Substructure Screenouts
Run an optimised Tversky (a=1, b=0, threshold=1.0) substructure screenout. Note that this is not a full substructure (i.e., with subgraph isomorphism) search.
Tip
It's recommended to use RDKitPattern fingerprint type with this kind of searches.
Use the FPSim2Engine.substructure
function to run a substructure screenout.
from FPSim2 import FPSim2Engine
fp_filename = 'chembl_35_v0.6.0.h5'
fpe = FPSim2Engine(fp_filename)
query = 'CC(=O)Oc1ccccc1C(=O)O'
results = fpe.substructure(query, n_workers=1)
Use the FPSim2Engine.on_disk_substructure
function to run substructure screenouts on disk. This method is much slower but suitable when working with databases larger than available RAM. To use ONLY if the dataset doesn't fit in memory.

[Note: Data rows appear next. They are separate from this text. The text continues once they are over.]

Simulation summary

With DFT (r2SCAN), we obtain for AlCoCuSe₄ in No. 91 an avg. Bader charge (Cu) of 0.48 e, an avg. Bader charge (Co) of 0.61 e, an avg. Bader charge (Al) of 2.22 e and an avg. Bader charge (Se) of -0.83 e.
With r2SCAN+rVV10 shifted to the HSE06 gap, we obtain for RaSrBiAt in R3m a n⊥c (λ = 589 nm) of 3.06 and a refractive index at 589 nm for light polarized along c of 3.16.
Calculations on Rb₂NaZn₂H₅C₄O₁₄ in No. 14 with r2SCAN+rVV10 yield a C 2p PDOS per atom integrated over occupied states of 1.4, a carbon 2p band centre (filled states only, valence band top at zero) of -6.06 eV, an O 2p PDOS per atom integrated over occupied states of 4.9 and an oxygen 2p band centre (filled states only, valence band top at zero) of -3.47 eV.
Calculations on Au₁₂Ag₃Cr in No. 123 with DFT (r2SCAN) yield an avg. Bader charge (Cr) of 1.02 e, an avg. Bader charge (Ag) of 0.29 e and an avg. Bader charge (Au) of -0.16 e.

Computed values

According to hybrid DFT (HSE06), alpha-bismuth (uniaxial [11-20] strain of +1.5%, laterally clamped) (remark: doubtful: the k-mesh, or the interpolation on it, may be too coarse) has a density of electronic states g(E) within roughly 0.2 eV on either side of the Fermi level of 0.048 states/eV per atom.
At the DFT (PBEsol) level, ordered Y2Se0.5Te2.5 in No. 12 ((010) biaxial strain, ε = -1.2%) shows a density of electronic states g(E) within roughly 0.2 eV on either side of the Fermi level of 0.180 states/eV per atom, a total energy per atom referenced to zero strain of 2.068 meV per atom and an average of the two in-plane principal stresses (tension taken as positive) of -0.859 GPa.
According to GFN1-xTB (tight binding), Ge7C in No. 25 ((010) biaxial strain, ε = +2%) has a density of electronic states g(E) within roughly 0.2 eV on either side of the Fermi level of 0.073 states/eV per atom, a total energy per atom referenced to zero strain of 6.950 meV per atom and an average of the two in-plane principal stresses (tension taken as positive) of 2.529 GPa.
At the AM05 level, Hf2TaTe6 in No. 12 shows a density of electronic states g(E) within roughly 0.2 eV on either side of the Fermi level of 0.445 states/eV per atom.
According to HSE12s, V4ZnC2As in P-6m2 (+1.5% uniaxial strain along [11-20]) has a density of electronic states g(E) within roughly 0.2 eV on either side of the Fermi level of 0.407 states/eV per atom, a total energy per atom referenced to zero strain of 2.719 meV per atom and an axial stress under uniaxial loading (tensile positive) of 4.788 GPa.
At the DFT (PBEsol) level, CuAuSn in No. 139 shows a density of electronic states g(E) within roughly 0.2 eV on either side of the Fermi level of 0.296 states/eV per atom.
At the hybrid DFT (HSE06) level, cobalt monoboride in No. 141 ((001) biaxial strain, ε = -0.5%) shows a density of electronic states g(E) within roughly 0.2 eV on either side of the Fermi level of 0.273 states/eV per atom, a total energy per atom referenced to zero strain of 0.739 meV per atom and an average of the two in-plane principal stresses (tension taken as positive) of -3.099 GPa.
According to DFT (r2SCAN), Ru3CuAl4 in No. 47 has a density of electronic states g(E) within roughly 0.2 eV on either side of the Fermi level of 0.221 states/eV per atom.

Formula, System, Theory, Remark, Core-level C 1s binding-energy shift (relative to C bonded to 3 H and C in gaseous Ta(OEt)5) [eV]
α-cristobalite SiO2(101) with 4.9 single silanols per nm², "C atom (bonded to 3 H and C; one of 5 alike) of intact adsorbed Ta(OEt)5, coverage 0.61 per nm²", PBEsol ΔSCF on r2SCAN+rVV10 geometries, not checked against measurements, -0.34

Calculated properties

SOGGA11 predicts that BaSr$_{2}$NiO$_{4}$ (C2/c) has a maximum site-projected spin moment of 1.282 μB.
Calculated properties

HSE06 predicts that Ti3GeN4O2 (P1) (remark: doubtful) has a hole mass (harmonic mean over directions) of 1.825 m_e.
optB88-vdW predicts that CdSeTeZn (I2₁2₁2₁, No. 24) has a calculated smallest direct gap of 0.554 eV.
PET-MAD-S 1.6 (machine-learned potential) gives AgAsTe₂Y₂ (I4̄m2, No. 119) (remark: without LO-TO splitting) a top optical phonon of 200 cm⁻¹.
PBEsol predicts that Mg4SnSiO8 (P3m1) has a long-wavelength refractive index (mean over directions) of 1.812 and a birefringence (extraordinary less ordinary index) of 0.066.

from FPSim2 import FPSim2Engine
fp_filename = 'chembl_35_v0.6.0.h5'
fpe = FPSim2Engine(fp_filename, in_memory_fps=False)
query = 'CC(=O)Oc1ccccc1C(=O)O'
results = fpe.on_disk_substructure(query, n_workers=1)
Parallel Processing
The n_workers
parameter can be used to split a single query into multiple threads to speed up the search. This is especially useful when searching large datasets.